WORK INSTRUCTIONS:
Using the blog post on PG&E and the San Bruno pipeline explosion, answer these questions:
(a) How many people were killed and how many homes were destroyed by the rupture?
(b) Which PG&E officer is named, and what position does that person hold?
(c) How many miles of natural gas pipelines is PGE said to be responsible for inspecting?

SOURCE TEXT:
==============================
Has PGE breached its duty of care?
UPDATE TO THIS BLOG – 2/20/2011 – San Francisco Chronicle
COST OF SAN BRUNO PIPELINE BLAST JUMPS
“Dealing with September’s pipe explosion in San Bruno will cost PG&E as much as $300 million this year, double the amount it had estimated earlier, the utility said last week. The higher expenses stem from record verification and possible additional testing and inspections. Total costs my be as much as $763 million, including $400 million in liability claims, PG&E Chief Financial Officer Kent Harvey said Thursday. Federal investigators have yet to determine the cause of the rupture, which killed eight people and destroyed 38 homes.”
What is the role of regulation? In the aftermath of the financial melt-down, the theorists who opined that less regulation would create free market expansion are witnessing the effects of Wall Street’s self-policing. Similarly, with PG&E specifically and other energy companies generally, a permissive regulatory system has created the environment for the San Bruno explosion.
PGE is responsible for inspecting 48,580 miles of natural gas pipelines plant . However, the federal Pipeline and Hazardous Materials Safety Administration and the National Transportation Safety Board (“NTSB”) only inspect PG&E records not the quality of the actual inspections. PGE and its lobbyists argued against more comprehensive inspections that would have allowed for improved inspections, particularly on older pipelines like the pipeline in San Bruno.
==============================
STUDY MATERIAL:
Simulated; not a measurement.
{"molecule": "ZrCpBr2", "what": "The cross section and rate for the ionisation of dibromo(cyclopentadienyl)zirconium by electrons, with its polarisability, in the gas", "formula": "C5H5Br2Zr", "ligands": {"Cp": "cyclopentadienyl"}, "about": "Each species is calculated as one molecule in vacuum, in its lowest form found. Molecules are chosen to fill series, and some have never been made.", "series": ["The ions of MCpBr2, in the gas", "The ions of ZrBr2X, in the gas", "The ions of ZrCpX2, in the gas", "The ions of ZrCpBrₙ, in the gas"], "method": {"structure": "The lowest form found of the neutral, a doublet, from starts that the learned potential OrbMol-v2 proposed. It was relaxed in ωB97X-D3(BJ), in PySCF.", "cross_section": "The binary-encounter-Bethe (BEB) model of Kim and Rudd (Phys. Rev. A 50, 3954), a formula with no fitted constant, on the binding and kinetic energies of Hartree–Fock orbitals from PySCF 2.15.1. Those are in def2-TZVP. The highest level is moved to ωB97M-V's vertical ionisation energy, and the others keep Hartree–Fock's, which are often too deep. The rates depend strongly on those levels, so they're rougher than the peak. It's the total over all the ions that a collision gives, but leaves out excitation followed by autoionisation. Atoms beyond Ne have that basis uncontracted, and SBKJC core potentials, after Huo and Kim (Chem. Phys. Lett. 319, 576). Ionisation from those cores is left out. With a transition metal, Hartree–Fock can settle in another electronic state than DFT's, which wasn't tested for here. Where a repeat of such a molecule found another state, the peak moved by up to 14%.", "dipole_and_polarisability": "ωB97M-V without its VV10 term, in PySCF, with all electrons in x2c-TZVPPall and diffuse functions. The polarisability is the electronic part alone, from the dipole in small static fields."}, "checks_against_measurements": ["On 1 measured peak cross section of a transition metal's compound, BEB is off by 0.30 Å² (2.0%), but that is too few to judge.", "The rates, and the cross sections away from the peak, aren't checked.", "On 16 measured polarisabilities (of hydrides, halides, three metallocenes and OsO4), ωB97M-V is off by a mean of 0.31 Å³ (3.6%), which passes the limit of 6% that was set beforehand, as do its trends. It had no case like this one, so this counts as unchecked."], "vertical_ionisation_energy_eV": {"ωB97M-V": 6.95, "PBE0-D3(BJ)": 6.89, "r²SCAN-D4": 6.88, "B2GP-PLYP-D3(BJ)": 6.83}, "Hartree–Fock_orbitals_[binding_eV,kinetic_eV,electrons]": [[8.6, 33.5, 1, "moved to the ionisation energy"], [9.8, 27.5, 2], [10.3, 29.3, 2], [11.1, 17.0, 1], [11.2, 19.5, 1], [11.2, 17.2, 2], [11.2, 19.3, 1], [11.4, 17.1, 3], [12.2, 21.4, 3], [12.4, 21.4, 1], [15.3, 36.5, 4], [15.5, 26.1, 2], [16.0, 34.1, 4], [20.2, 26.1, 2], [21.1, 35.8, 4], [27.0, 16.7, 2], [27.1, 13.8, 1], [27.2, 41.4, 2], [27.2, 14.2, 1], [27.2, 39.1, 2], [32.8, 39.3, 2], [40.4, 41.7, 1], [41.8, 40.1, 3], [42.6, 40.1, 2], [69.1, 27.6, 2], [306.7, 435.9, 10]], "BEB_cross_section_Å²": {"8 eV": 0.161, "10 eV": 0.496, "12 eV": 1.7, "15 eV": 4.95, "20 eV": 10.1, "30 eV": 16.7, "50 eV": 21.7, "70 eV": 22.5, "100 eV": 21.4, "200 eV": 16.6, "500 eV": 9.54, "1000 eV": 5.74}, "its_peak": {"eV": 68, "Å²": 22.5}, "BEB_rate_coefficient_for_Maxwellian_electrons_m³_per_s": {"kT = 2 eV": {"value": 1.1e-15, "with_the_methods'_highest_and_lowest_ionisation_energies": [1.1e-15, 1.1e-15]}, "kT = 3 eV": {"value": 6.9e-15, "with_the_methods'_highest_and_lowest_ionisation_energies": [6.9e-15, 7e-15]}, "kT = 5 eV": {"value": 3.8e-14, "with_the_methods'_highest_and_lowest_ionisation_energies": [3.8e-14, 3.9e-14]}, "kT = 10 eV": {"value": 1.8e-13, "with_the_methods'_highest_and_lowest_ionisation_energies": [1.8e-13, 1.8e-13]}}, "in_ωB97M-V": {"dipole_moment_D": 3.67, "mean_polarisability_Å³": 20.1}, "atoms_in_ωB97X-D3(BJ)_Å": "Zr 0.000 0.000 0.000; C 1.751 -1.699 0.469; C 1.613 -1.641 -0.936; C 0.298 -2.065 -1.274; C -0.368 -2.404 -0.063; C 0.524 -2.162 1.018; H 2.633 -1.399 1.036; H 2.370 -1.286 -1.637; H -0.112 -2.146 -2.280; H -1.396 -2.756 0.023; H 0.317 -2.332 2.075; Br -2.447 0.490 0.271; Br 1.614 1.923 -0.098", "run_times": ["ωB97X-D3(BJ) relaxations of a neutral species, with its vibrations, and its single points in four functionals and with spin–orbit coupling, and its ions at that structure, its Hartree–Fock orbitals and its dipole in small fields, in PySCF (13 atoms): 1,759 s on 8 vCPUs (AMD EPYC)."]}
==============================
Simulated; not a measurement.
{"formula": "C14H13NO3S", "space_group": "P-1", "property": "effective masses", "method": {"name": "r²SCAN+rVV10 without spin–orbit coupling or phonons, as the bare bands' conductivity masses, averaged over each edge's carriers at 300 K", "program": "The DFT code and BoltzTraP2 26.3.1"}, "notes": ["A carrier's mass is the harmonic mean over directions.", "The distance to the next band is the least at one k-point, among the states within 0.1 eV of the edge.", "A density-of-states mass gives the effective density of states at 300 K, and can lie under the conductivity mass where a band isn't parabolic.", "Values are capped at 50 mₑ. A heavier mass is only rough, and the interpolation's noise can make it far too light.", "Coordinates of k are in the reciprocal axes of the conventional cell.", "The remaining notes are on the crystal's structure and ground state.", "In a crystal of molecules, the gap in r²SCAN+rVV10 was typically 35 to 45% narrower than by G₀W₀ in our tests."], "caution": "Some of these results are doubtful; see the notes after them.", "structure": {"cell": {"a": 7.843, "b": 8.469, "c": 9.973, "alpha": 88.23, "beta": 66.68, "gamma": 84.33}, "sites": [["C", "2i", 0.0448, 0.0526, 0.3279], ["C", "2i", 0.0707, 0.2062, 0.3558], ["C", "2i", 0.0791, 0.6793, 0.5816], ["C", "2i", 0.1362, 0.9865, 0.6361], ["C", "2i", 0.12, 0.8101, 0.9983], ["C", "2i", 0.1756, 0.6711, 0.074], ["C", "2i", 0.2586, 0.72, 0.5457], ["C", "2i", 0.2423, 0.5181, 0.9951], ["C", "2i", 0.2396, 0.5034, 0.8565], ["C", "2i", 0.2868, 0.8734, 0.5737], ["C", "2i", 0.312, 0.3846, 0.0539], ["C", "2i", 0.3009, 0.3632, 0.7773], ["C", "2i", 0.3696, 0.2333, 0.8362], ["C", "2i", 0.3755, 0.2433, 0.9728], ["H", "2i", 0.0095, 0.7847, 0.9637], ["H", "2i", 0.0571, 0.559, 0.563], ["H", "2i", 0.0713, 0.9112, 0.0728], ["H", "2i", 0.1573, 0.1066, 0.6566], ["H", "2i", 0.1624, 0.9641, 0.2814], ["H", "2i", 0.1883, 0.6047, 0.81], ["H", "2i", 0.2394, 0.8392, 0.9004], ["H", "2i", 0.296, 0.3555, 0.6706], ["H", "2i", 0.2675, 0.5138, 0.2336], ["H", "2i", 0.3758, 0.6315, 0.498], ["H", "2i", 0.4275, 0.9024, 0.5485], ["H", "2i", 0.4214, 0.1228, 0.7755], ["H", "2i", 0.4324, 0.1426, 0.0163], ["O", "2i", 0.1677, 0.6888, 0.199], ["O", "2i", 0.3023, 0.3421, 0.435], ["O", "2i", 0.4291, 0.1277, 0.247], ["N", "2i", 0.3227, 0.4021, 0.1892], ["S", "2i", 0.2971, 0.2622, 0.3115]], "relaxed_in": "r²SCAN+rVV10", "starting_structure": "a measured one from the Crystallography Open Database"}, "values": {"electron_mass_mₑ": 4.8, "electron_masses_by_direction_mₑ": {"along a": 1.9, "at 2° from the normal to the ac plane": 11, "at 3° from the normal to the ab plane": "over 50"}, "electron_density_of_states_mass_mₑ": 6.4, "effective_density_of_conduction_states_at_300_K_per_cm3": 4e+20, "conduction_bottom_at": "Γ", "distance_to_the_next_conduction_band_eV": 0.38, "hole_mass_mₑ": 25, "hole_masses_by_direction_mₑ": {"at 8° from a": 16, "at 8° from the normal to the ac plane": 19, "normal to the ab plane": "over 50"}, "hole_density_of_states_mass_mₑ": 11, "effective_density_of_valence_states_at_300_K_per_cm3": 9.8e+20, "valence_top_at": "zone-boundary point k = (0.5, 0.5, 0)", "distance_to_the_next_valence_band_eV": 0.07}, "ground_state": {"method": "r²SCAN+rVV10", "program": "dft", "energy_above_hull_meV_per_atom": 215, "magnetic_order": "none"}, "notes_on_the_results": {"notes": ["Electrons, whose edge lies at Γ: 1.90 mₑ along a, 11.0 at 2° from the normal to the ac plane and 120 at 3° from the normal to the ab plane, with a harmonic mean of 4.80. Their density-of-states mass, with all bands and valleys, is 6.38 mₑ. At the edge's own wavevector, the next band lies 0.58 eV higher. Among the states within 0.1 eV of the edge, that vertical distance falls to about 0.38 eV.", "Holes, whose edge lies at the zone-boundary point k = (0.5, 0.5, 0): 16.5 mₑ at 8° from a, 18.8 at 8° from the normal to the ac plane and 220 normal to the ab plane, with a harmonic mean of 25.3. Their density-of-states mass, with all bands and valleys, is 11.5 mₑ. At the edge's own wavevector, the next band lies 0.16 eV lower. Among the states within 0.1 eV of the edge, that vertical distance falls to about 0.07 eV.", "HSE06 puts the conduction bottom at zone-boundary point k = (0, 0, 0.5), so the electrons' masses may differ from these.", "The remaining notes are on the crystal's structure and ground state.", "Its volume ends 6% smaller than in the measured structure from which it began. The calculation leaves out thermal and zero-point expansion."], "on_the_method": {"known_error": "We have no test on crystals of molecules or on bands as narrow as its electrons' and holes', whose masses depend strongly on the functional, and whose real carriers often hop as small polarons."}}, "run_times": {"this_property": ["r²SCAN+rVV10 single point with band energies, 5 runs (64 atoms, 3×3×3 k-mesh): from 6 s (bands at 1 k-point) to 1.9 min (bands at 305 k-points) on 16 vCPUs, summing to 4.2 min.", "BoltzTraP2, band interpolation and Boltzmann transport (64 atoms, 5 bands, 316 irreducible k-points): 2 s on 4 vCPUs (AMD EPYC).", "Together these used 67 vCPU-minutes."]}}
==============================
RESPONSE:
(a) The rupture killed eight people and destroyed 38 homes.
(b) The officer named is Kent Harvey, who is Chief Financial Officer.
(c) PGE is said to be responsible for inspecting 48,580 miles of natural gas pipelines.